He’s obviously right, but I wasn’t talking about interconnected domains, but failure domains (yeah, I know, you could argue they are the same, but do read on).
BGP routers are clearly interconnected. They are also loosely coupled – a bogus BGP update generated by a BGP router (or any other BGP speaker) can bring down other BGP routers.
Sometimes an unexpected update triggers a loss of BGP session (as was the case with long AS paths a while ago), sometimes a weird transitive attribute that is passed transparently by some implementations of BGP causes a crash in other implementations (and is thus able to trigger a crash in a BGP speaker several hops away). Hijacking attacks are also nothing new, so it might seem like BGP fares no better than the new centralized controller architectures.
However, as I explain in more details in the SDN Architectures and Deployment Considerations webinar, the crucial questions to consider are (Colin made approximately the same points in follow-up tweets, read the whole thread for his view).

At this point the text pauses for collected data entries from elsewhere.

Computed values

optB88-vdW run on MnPt9Au2 (P4/mmm) finished: magnetization M = 0.37 μ_B/atom
DFT (LDA) run on Co1 Ga5 Y1 (P4/mmm), using the UCoGa5 cell parameters finished: density of states within about 0.2 eV of the Fermi energy = 0.259 states/eV per atom
DFT (r2SCAN) run on Ni3 Ru1 (Pm-3m) (remark: doubtful) finished: mean Fermi speed = 2.538 10⁵ m/s
DFT (PBEsol) run on As4 Si1 Sn1 Zn2 (I-42m) finished: average volume per atom = 23.1 Å^3/atom
DFT (PBEsol) run on Co1 Ge2 Ru1 Ti2 (Pmc2_1) (remark: without LO-TO splitting) finished: highest phonon wavenumber at q = 0 (without LO–TO splitting) = 326 cm^-1
DFT (r2SCAN) run on Ge2 Hf2 Zr1 (P4/mbm) finished: E_form = -0.79 eV/atom
rVV10 run on C12H16CdN2S8 (C2/m), biaxially strained by +1.6% in the (010) plane, cell otherwise fixed finished: strain-induced change in total energy = 0.882 meV per atom, ⟨σ∥⟩ (tension positive) = 0.597 GPa
BEEF-vdW run on RbBaCl3 (P4/mbm) finished: CBM effective mass = 0.49 m_e
DFT (r2SCAN) run on Hg1 Pb4 Te5 (I4/mmm), -1% biaxial strain parallel to (001) finished: average volume per atom = 33.2 Å^3/atom
DFT (PBEsol) run on B7 N5 P2 (R3m) finished: average volume per atom = 7.3 Å^3/atom
SG4 run on Al3 Ga2 O8 (C2/m) finished: density of states within about 0.4 eV of the Fermi energy = 0.392 states/eV per atom
DFT (r2SCAN) run on LaYO3 (P-6m2), -0.8% biaxial strain in the (0001) plane finished: directionally averaged hole effective mass (harmonic mean) = 1.618 m_e, strain-induced change in total energy = 1.981 meV per atom, ⟨σ∥⟩ (tension positive) = -1.731 GPa
DFT (PBEsol) run on As3 Ga1 In4 Sb2 (Imm2) finished: average volume per atom = 23.7 Å^3/atom
DFT (r2SCAN) run on Cd2 Mg3 S3 Se2 (Imm2) finished: CBM effective mass = 0.22 m_e
hybrid DFT (HSE06) run on monoclinic In2Ge2O7, -2.4% biaxial strain parallel to (100) finished: average volume per atom = 12.7 Å^3/atom; vs experiment: unstrained In2Ge2O7 (C2/m): volume 12.73 Å³/atom (300 K, diffraction)
HSE06@PBE run on tarbuttite (HZn2PO5) finished: calculated bandgap = 5.37 eV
Computed values

Compound & System & Method & Remark & Result \\
\hline
Si(001)-2×1 surface without adsorbates & band of the twist of GeH2 bonded to Ge and Si (one mode per cell) at the reacting site after the step Ge2H6(g) → Ge2H5* + H* (at neighbouring atoms of two dimers in one row (bare Si and bare Si)), 2.4 nm² per periodic cell & rev-vdW-DF2 & not checked against measurements; the product may have lower forms & infrared band strength per cell for out-of-plane polarisation 0.1 km/mol \\
amorphous SiO2 with 4.1 OH/nm² & band of the bend of OH bonded to Si (mixed with the Si-O stretch of OH bonded to Si; motion of the slab's own bonds; the lower in wavenumber of 2 such; one mode per cell) at the reacting site before the step O-H* + Si2Cl6 → O-Si(SiCl3)Cl2* + HCl (SiCl3 = trichlorosilyl), 1.5 nm² per periodic cell & rev-vdW-DF2 & not checked against measurements; one small patch, and a learned potential made the glass; less sure, as it couples to atoms that were held & infrared band strength per cell for out-of-plane polarisation 20 km/mol \\
otherwise hydrogen-covered (0001) face of 4H-SiC & band of the Si-H stretch of SiH bonded to three C (one mode per cell) at the reacting site before the step Cl* + H* → HCl(g) (at two neighbouring top atoms (Si-Cl and Si-H)), 1.0 nm² per periodic cell & PBEsol & not checked against measurements & infrared band strength per cell for out-of-plane polarisation 8.9 km/mol \\
NH2/NH-terminated β-Si3N4(0001) (6.0 NH2 nm⁻², 6.0 NH nm⁻²) & band of the bend of NH bonded to two Si (the highest in wavenumber of 4 such; one mode per cell) at the reacting site after the step N-HfCl3* + NH3 → N-HfCl2(NH2)* + HCl (earlier: HfCl4 binds at N-H and loses Cl as HCl), 1.5 nm² per periodic cell & PBEsol & not checked against measurements; the product may have lower forms; rough, from few k-points & infrared band strength per cell, summed over the two in-plane axes 350 km/mol \\
hydroxylated (-111) surface of monoclinic HfO2 with 2.3 terminal OH/nm² and 2.3 bridging OH/nm² & band of the symmetric Hf-O stretch of OH bonded to two Hf (mixed with the symmetric Hf-O stretch of O bonded to two Hf; skeletal bend at Hf bonded to two Cl and three O; one mode per cell) at the reacting site before the step (O)2HfCl2* + H2O → (O)2HfCl(OH)* + HCl (earlier: HfCl4 binds at O-H and loses Cl as HCl, then the grafted group loses Cl as HCl to another O-H), 1.3 nm² per periodic cell & PBEsol & not checked against measurements; less sure, as it couples to atoms that were held; rough, from few k-points & infrared band strength per cell, summed over the two in-plane axes 120 km/mol \\
hydroxylated α-Al2O3(0001), with 15.3 bridging OH per nm² & band of the skeletal bend at Al bonded to six O (mixed with the Hf-O stretch of O bonded to two Al and Hf; Al-O stretch of O bonded to two Al and Hf; one mode per cell) at the reacting site before the step O-H* + O-HfCl3* → (O)2HfCl2* + HCl (earlier: HfCl4 binds at O-H and loses Cl as HCl), 1.4 nm² cell & PBEsol & not checked against measurements; rough, from few k-points & infrared band strength per cell, summed over the two in-plane axes 350 km/mol \\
Calculated properties

Al$_3$InAu$_2$ in No. 42
functional: MACE-MPA-0 (machine-learned potential)
minimum optical phonon frequency ω$_{min}$ at the Γ point (imaginary modes negative): 19.86 cm⁻¹

AlInSb$_2$ in No. 156, uniaxial [11$\bar{2}$0] strain of +2%, laterally clamped
functional: PET-OMAD-S (machine-learned potential)
minimum optical phonon frequency ω$_{min}$ at the Γ point (imaginary modes negative): 39.17 cm⁻¹

Ga$_2$InScO$_6$ in No. 146
functional: MACE-MPA-0 (machine-learned potential)
minimum optical phonon frequency ω$_{min}$ at the Γ point (imaginary modes negative): 141.0 cm⁻¹

ZnSiN$_2$ in No. 156, (0001) biaxial strain, ε = +1.5%
functional: vdW-DF-cx
minimum optical phonon frequency ω$_{min}$ at the Γ point (imaginary modes negative): 158.8 cm⁻¹

Ti2S3Se in P3m1
functional: GFN1-xTB (tight binding)
remark: doubtful: it relaxed to a cell whose proportions differ from the given one's by over 8%
minimum optical phonon frequency ω$_{min}$ at the Γ point (imaginary modes negative): -31.97 cm⁻¹

L10 GaTi, +2.4% biaxial (001) strain at constant perpendicular cell length
functional: PBEsol
minimum optical phonon frequency ω$_{min}$ at the Γ point (imaginary modes negative): 188.1 cm⁻¹

Zn$_5$SSe$_2$Te$_2$ in No. 44
functional: PET-OMAD-S+D3(BJ) (machine-learned potential)
minimum optical phonon frequency ω$_{min}$ at the Γ point (imaginary modes negative): 40.47 cm⁻¹

Ga$_3$InSe$_3$S in No. 156, (0001) biaxial strain, ε = -2%
functional: PBE+D3(BJ)
minimum optical phonon frequency ω$_{min}$ at the Γ point (imaginary modes negative): 18.91 cm⁻¹

NaAu2 in Fd-3m, -1% biaxial strain in the (001) plane
functional: PBEsol
minimum optical phonon frequency ω$_{min}$ at the Γ point (imaginary modes negative): 49.70 cm⁻¹

RhRu$_3$N in No. 221
functional: PET-OMat-S (machine-learned potential)
minimum optical phonon frequency ω$_{min}$ at the Γ point (imaginary modes negative): -166.3 cm⁻¹

HfZrSiTa in Pm
functional: PET-MAD-S 1.6 (machine-learned potential)
minimum optical phonon frequency ω$_{min}$ at the Γ point (imaginary modes negative): 49.27 cm⁻¹

CdSn$_2$SeTe$_2$ in No. 156, at the lattice parameters of Sn$_2$GeSeTe$_2$
functional: PET-OMat-S (machine-learned potential)
minimum optical phonon frequency ω$_{min}$ at the Γ point (imaginary modes negative): 35.56 cm⁻¹

Nb$_2$CSb in No. 194, at the lattice parameters of Nb$_2$CAs
functional: PBEsol
minimum optical phonon frequency ω$_{min}$ at the Γ point (imaginary modes negative): 125.1 cm⁻¹

YGdP$_2$ in No. 166
functional: PET-OMat-S (machine-learned potential)
minimum optical phonon frequency ω$_{min}$ at the Γ point (imaginary modes negative): 112.5 cm⁻¹

In$_7$P$_6$As in No. 8
functional: PET-MAD-S 1.6 (machine-learned potential)
minimum optical phonon frequency ω$_{min}$ at the Γ point (imaginary modes negative): 50.31 cm⁻¹

Ga$_2$InSb$_3$ in No. 119, +2.4% biaxial (100) strain at constant perpendicular cell length
functional: r2SCAN
minimum optical phonon frequency ω$_{min}$ at the Γ point (imaginary modes negative): 44.75 cm⁻¹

Simulation summary

| compound | space group | system | theory | result |
|---|---|---|---|---|
| LuCoO3 perovskite | Pnma | - | TASK | TASK-calculated energy separation between the lowest direct gap and the fundamental gap 0.00 eV |
| Nb3ReOs | R-3m | (11-20) face | DFT-r2SCAN | surface energy σ 2.9 J/m² |
| NaIr4Si4 | P4/mmm | - | DFT-r2SCAN | density 11.29 g cm⁻³; energy relative to competing phases 113 meV/atom; atomisation energy per atom 5.93 eV per atom; density of states at the Fermi level 0.12 per eV per atom |
| Pb3Ir2S3 | R-3 | (01-12) face | r²SCAN+rVV10 | surface energy σ 0.9 J/m² |
| ordered Mg0.5Zn0.5As2 | F222 | - | DFT-r2SCAN | magnetic moment per atom 0.0 μ_B/atom |
| NiCuSb2 | P-3m1 | (01-12) face | RPBE | CO adsorption energy using the revised PBE functional of Hammer, Hansen and Nørskov -0.93 eV |
| PdHf7O16 | P1 | - | DFT-r2SCAN | average volume per atom 11 Å3/atom |
| Re8Al7Si9 | P4mm | H at an interstitial site (H_{i}) | DFT-r2SCAN | H binding energy (one added atom) -1.65 eV; ΔV_rel(H_i) 4.6 Å³; H-induced change in net cell magnetic moment (one atom added) 0.00 μ_B |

- What happens when a control plane (or controller) fails?
- What is the size of the failure domain?
- What can be done to protect the controller/control plane?
On all three counts BGP performs substantially better than architectures with centralized control plane heavily promoted by hard-core SDN aficionados.
What happens when a BGP router fails? Best case, a single BGP peering session is lost. Worst case, you lose a single router.
In theory, a BGP router might propagate a poisoned update before it falls over; based on anecdata it’s as likely as a round square (but of course do prove me wrong!).
Losing a major peering session is not exactly fun (and sometimes the ripples can be felt throughout the Internet), but it might be a bit better than losing a whole controller-managed network.
In this respect, a controller-based network is similar to an OSPF routing domain: a faulty LSA is propagated across the whole area (because the flooding algorithm is not tied in any way to the SPF algorithm) and might trigger a problem in all routers participating in that OSPF area. That’s one of the reasons I’d never run OSPF with untrusted third parties (like ISP customers).
What is the size of a failure domain? When a BGP router receives an update with an attribute that causes it to hiccup (drop BGP session, crash, or do something else along these same lines), the update is not propagated beyond that router. The worst-case failure domain in a BGP network (or blast radius, as Jeremy Schulman would call it) is thus a single device.
Remember the sequence of events that happen within a BGP router: receive update, insert it in RIB, select the best paths, and finally send best paths. If a router encounters an error anywhere along this sequence, the update that triggered the error is not propagated to the BGP neighbors.
On the other hand, if you manage to hit a bug in OpenFlow controller that causes the controller to crash after receiving a crafted packet, you’ll easily bring down all controllers in the cluster.
What can be done to protect the controller (or control plane)? It’s pretty easy to protect a BGP router – there are tons of security-related tools and knobs available in BGP (for more details, read BGP Operations and Security RFC) – and the receive-process-send mechanism explained in the previous section easily protects the network core from potential exploits received by edge routers.
A controller-based network is like a single device. You need a single exploit and it’s game over.